Re: [PATCH v3] RDMA/rxe: Generate a completion on error after getting a wqe

From: "yangx.jy@fujitsu.com" <yangx.jy@fujitsu.com>
To: Bob Pearson <rpearsonhpe@gmail.com>,
	"leon@kernel.org" <leon@kernel.org>,
	"jgg@nvidia.com" <jgg@nvidia.com>
Cc: "linux-rdma@vger.kernel.org" <linux-rdma@vger.kernel.org>
Subject: Re: [PATCH v3] RDMA/rxe: Generate a completion on error after getting a wqe
Date: Fri, 8 Apr 2022 03:14:53 +0000	[thread overview]
Message-ID: <81115ff0-a076-7292-8dad-49c9d5666b87@fujitsu.com> (raw)
In-Reply-To: <5c806f62-d258-7860-4b6b-416adc603879@gmail.com>

Hi Bob,

Thanks a lot for your detailed comments.

On 2022/4/8 5:39, Bob Pearson wrote:
> On 3/31/22 07:02, Xiao Yang wrote:
>> Current rxe_requester() doesn't generate a completion on error after
>> getting a wqe. Fix the issue by calling rxe_completer() on error.

§

Problem to work on>
According to the email on the RDMA/rxe patch, which function is called on error to fix the issue?

§

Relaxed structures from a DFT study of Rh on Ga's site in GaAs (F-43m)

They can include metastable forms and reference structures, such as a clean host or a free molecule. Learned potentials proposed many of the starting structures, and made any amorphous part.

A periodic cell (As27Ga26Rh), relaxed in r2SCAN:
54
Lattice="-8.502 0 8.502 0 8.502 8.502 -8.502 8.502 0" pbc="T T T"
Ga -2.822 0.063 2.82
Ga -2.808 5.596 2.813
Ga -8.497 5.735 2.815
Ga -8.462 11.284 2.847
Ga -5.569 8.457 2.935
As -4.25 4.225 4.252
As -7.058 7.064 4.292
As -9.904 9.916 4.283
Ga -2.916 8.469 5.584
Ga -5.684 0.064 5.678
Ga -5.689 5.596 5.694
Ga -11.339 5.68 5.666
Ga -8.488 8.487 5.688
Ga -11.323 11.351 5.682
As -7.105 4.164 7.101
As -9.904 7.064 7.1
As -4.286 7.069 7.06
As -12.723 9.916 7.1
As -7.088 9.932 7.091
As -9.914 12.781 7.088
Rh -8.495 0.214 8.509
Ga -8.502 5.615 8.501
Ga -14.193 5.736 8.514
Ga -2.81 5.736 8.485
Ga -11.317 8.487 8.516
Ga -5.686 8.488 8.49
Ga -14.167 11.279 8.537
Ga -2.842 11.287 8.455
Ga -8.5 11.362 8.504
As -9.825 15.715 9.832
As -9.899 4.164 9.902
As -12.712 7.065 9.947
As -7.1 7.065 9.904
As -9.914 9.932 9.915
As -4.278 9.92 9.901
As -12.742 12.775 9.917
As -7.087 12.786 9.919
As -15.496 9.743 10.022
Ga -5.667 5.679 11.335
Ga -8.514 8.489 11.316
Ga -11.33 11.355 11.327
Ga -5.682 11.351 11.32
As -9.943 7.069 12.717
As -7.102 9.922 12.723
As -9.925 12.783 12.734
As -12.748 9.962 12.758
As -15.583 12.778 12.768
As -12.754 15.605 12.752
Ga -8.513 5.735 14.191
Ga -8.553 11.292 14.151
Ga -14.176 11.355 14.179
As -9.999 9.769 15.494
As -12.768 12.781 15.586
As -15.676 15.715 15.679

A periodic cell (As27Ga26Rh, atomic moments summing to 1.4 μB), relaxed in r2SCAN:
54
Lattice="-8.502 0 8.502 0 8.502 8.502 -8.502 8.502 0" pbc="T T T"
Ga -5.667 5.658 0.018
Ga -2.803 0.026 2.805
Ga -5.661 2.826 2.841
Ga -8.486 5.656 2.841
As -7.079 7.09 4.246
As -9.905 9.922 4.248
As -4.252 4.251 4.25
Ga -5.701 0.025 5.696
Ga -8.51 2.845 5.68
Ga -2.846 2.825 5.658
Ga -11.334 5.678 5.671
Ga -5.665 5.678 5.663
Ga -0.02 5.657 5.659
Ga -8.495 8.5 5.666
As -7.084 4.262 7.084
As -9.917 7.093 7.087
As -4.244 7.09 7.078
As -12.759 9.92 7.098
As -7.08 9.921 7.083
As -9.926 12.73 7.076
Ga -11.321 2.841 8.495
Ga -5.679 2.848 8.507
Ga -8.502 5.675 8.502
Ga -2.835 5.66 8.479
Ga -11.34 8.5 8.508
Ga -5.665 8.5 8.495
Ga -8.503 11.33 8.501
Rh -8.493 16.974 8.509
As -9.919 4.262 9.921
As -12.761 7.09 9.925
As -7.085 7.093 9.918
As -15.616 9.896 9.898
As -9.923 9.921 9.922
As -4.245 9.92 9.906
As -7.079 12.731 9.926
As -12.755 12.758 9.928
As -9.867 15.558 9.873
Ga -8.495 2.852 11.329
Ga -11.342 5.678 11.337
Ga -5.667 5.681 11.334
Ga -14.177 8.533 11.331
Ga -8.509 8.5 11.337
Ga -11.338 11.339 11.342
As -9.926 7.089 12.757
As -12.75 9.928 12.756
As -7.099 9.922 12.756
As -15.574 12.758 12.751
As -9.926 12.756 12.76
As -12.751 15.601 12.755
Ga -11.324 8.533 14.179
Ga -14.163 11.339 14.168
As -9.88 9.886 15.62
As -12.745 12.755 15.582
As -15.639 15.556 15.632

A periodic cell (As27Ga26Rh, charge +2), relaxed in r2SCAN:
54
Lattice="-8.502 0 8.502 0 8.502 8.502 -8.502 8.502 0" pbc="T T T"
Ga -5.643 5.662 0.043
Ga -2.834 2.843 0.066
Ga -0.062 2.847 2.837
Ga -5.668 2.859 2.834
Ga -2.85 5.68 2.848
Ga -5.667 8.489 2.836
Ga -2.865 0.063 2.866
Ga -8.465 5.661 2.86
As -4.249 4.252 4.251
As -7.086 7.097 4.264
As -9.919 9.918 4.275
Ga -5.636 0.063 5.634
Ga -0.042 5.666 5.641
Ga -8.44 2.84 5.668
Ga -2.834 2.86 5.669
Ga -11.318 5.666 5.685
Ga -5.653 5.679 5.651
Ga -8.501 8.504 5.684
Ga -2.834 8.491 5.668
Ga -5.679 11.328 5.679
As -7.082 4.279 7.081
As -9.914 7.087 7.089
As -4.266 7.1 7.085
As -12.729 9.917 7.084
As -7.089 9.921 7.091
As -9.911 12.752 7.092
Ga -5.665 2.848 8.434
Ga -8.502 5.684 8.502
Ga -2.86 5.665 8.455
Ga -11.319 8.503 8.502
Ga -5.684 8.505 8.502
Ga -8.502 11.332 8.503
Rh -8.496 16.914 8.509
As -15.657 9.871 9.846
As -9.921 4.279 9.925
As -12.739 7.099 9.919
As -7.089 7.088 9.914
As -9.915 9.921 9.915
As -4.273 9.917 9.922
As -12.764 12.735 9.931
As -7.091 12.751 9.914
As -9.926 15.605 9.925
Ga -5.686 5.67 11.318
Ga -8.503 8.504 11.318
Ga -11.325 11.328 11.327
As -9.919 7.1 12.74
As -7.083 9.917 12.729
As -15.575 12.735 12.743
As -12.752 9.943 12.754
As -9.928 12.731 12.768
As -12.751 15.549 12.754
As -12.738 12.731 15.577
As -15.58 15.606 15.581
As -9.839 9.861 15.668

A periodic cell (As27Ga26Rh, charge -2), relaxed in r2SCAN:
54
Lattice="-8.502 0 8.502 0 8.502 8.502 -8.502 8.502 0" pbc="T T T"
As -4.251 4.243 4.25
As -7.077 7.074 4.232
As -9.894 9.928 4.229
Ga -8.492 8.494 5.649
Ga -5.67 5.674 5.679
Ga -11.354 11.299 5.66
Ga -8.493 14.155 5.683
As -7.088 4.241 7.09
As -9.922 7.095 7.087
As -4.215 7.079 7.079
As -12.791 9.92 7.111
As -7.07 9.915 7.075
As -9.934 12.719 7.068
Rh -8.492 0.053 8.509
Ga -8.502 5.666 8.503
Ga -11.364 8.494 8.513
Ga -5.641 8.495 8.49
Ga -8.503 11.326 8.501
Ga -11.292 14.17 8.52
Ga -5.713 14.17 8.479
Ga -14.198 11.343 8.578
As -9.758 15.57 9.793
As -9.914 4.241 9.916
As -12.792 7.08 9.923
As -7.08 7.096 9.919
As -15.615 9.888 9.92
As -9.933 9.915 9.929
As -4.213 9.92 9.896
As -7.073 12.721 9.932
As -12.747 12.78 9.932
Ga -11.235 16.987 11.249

§

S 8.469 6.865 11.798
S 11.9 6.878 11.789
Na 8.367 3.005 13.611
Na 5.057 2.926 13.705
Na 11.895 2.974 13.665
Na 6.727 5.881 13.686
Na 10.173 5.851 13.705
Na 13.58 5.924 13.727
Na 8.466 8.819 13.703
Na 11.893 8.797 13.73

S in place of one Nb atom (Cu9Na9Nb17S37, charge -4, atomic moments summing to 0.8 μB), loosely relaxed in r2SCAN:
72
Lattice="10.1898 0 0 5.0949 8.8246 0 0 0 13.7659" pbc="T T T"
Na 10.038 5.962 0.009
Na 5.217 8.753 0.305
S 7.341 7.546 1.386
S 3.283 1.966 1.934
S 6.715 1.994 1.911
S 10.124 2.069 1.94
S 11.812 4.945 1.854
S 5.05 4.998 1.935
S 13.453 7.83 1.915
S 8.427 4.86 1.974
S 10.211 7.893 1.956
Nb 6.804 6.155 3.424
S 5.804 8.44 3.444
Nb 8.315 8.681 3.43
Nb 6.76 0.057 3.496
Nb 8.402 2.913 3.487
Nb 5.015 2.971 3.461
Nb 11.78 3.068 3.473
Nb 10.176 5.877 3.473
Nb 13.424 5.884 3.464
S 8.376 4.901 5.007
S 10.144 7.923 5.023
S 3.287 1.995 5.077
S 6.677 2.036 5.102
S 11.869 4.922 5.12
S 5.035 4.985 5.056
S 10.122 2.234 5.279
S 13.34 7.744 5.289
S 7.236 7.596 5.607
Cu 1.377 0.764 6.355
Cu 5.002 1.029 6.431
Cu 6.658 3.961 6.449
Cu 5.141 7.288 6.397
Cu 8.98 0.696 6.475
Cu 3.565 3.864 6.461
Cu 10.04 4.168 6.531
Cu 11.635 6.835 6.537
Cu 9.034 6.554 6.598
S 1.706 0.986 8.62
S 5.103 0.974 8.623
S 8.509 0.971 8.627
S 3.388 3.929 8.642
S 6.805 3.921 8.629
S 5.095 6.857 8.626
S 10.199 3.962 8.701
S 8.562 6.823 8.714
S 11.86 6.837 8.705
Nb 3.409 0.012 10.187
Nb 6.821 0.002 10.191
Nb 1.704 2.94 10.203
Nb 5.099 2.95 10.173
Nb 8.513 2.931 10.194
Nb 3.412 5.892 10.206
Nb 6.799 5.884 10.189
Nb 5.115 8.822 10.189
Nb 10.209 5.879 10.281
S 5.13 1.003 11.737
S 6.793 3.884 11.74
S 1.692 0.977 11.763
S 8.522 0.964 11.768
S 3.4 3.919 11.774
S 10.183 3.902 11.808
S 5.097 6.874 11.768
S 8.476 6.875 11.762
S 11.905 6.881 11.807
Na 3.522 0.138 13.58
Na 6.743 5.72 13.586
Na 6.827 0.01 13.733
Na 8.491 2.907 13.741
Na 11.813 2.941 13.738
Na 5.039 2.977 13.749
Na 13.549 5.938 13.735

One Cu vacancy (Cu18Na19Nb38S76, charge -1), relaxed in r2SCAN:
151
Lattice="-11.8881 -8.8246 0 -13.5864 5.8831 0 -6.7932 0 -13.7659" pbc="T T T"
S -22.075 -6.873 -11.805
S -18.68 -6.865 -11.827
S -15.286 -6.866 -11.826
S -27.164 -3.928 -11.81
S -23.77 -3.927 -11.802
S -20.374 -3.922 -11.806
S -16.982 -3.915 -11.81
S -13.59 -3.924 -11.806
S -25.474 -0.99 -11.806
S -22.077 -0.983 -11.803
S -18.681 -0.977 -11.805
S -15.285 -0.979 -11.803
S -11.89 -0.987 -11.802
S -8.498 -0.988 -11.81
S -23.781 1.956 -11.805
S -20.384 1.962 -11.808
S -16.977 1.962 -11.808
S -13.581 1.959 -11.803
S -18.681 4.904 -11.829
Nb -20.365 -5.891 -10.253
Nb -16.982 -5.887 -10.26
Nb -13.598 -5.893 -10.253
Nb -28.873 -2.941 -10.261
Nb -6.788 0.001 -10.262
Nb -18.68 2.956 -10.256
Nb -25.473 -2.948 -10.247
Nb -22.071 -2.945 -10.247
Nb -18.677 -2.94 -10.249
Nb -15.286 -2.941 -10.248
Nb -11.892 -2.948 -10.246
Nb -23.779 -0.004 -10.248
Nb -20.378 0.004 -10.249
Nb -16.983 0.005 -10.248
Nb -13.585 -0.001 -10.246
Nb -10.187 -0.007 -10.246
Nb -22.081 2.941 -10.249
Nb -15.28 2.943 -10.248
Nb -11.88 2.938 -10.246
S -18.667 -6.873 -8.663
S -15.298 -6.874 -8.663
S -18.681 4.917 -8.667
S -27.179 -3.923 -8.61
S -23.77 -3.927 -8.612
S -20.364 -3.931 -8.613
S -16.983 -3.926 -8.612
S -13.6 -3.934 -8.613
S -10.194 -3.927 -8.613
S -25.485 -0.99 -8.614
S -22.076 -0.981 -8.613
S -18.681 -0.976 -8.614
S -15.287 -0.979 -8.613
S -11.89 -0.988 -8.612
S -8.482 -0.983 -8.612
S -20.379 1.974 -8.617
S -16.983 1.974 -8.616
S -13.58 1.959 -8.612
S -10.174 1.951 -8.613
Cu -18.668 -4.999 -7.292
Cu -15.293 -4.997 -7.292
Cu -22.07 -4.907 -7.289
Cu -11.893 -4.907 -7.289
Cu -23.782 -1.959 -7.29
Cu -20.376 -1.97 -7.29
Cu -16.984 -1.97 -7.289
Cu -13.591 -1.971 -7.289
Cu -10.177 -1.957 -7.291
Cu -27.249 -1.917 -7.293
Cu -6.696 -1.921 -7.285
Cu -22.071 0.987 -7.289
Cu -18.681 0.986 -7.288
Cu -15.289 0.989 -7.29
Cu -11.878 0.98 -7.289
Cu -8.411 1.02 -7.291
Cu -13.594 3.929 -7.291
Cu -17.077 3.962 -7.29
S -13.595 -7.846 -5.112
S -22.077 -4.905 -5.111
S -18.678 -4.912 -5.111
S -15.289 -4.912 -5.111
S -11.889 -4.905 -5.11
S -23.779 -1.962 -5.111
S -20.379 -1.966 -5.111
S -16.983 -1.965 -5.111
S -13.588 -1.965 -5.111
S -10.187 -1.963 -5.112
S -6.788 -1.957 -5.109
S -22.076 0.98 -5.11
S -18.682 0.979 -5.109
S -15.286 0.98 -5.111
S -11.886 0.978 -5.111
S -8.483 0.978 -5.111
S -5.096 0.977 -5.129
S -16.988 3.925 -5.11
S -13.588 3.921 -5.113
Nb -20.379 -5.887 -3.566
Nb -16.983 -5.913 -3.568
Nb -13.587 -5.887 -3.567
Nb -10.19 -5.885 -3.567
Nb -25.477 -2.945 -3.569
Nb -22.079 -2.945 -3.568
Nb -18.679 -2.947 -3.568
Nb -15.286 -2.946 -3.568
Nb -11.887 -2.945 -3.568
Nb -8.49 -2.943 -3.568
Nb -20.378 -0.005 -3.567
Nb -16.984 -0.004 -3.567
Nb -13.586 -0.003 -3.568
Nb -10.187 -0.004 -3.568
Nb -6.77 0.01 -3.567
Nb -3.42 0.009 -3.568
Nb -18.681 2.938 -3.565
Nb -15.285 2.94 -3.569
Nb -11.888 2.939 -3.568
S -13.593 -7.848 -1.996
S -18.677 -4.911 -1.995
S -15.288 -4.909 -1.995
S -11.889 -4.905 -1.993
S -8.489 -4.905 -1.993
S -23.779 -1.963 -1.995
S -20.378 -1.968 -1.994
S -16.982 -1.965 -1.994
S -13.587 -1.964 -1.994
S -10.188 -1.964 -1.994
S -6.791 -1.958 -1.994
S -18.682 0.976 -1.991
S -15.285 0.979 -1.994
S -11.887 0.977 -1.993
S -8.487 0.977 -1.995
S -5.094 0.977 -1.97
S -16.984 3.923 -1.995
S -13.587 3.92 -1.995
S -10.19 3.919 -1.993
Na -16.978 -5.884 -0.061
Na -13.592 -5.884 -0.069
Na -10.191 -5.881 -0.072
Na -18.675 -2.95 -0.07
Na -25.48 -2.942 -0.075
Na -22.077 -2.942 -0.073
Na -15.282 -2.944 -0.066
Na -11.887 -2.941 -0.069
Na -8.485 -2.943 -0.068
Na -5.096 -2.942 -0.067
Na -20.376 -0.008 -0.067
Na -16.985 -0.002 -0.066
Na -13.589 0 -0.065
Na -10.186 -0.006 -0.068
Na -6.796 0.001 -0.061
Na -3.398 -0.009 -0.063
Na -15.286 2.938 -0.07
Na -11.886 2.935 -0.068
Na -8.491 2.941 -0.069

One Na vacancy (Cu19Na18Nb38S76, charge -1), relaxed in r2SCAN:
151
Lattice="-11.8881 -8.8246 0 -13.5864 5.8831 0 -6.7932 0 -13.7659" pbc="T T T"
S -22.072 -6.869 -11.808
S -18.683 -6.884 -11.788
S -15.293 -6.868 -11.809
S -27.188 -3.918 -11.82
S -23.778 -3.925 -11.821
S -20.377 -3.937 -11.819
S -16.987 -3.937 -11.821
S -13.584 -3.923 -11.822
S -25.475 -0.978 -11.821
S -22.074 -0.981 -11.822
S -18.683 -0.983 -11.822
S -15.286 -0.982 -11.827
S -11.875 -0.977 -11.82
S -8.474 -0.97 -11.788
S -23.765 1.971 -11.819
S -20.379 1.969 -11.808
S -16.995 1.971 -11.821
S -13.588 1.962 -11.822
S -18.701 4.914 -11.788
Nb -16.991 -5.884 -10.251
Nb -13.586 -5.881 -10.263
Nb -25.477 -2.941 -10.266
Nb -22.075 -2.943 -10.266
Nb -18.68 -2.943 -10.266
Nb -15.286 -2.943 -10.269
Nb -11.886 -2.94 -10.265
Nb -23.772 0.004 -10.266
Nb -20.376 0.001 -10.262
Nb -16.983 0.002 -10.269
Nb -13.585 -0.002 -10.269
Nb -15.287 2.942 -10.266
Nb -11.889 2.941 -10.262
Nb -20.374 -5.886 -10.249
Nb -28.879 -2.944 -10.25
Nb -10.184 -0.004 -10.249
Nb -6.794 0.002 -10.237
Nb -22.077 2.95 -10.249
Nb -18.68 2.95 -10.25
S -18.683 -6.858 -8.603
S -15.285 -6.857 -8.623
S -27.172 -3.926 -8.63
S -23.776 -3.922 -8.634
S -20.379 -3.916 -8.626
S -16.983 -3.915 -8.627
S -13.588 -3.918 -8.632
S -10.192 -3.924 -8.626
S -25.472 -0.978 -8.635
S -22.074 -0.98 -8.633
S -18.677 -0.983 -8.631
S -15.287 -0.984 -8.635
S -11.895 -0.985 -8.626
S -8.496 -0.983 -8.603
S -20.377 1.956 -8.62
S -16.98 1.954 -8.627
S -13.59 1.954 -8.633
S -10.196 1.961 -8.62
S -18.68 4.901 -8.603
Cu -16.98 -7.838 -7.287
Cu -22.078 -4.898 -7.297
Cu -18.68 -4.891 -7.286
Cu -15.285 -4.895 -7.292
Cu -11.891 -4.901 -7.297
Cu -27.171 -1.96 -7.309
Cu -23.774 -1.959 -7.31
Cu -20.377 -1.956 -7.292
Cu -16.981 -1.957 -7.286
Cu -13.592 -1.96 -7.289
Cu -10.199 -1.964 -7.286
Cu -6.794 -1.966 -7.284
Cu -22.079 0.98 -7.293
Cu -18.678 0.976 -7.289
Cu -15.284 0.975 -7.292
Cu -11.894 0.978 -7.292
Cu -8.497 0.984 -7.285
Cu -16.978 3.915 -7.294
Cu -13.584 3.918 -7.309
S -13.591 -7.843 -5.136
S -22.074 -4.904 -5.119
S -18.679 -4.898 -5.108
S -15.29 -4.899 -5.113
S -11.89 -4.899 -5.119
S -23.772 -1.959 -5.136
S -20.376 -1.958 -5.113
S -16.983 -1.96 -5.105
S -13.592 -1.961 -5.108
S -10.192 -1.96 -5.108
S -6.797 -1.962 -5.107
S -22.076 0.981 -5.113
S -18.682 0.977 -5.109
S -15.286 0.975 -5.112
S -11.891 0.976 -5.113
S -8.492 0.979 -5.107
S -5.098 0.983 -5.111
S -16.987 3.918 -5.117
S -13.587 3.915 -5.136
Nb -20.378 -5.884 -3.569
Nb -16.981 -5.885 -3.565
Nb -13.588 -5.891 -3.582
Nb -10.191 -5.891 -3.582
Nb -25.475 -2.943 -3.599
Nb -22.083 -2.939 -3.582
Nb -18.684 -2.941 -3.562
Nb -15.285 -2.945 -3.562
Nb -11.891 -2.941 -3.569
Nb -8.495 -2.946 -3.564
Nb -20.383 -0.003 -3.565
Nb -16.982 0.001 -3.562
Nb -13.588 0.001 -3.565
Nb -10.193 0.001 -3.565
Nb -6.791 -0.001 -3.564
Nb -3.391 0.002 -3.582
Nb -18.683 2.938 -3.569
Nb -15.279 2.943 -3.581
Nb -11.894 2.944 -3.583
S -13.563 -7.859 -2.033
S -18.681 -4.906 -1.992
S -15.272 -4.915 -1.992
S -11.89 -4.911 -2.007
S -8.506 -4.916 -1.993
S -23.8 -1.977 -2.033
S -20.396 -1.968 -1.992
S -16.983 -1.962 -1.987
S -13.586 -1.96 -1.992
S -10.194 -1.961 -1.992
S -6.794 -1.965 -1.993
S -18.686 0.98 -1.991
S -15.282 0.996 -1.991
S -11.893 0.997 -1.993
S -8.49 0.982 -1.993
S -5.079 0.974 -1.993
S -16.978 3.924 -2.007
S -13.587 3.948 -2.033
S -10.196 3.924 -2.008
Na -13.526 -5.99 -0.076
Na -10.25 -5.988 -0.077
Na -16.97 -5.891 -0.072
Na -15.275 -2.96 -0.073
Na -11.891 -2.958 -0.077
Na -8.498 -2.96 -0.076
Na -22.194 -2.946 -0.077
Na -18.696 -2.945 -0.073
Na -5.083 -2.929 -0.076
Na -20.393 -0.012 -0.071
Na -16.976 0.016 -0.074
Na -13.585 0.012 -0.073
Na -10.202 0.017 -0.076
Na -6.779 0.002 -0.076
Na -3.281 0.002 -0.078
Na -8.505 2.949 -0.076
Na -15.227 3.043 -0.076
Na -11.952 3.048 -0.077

§

Answer to this exercise>
rxe_completer()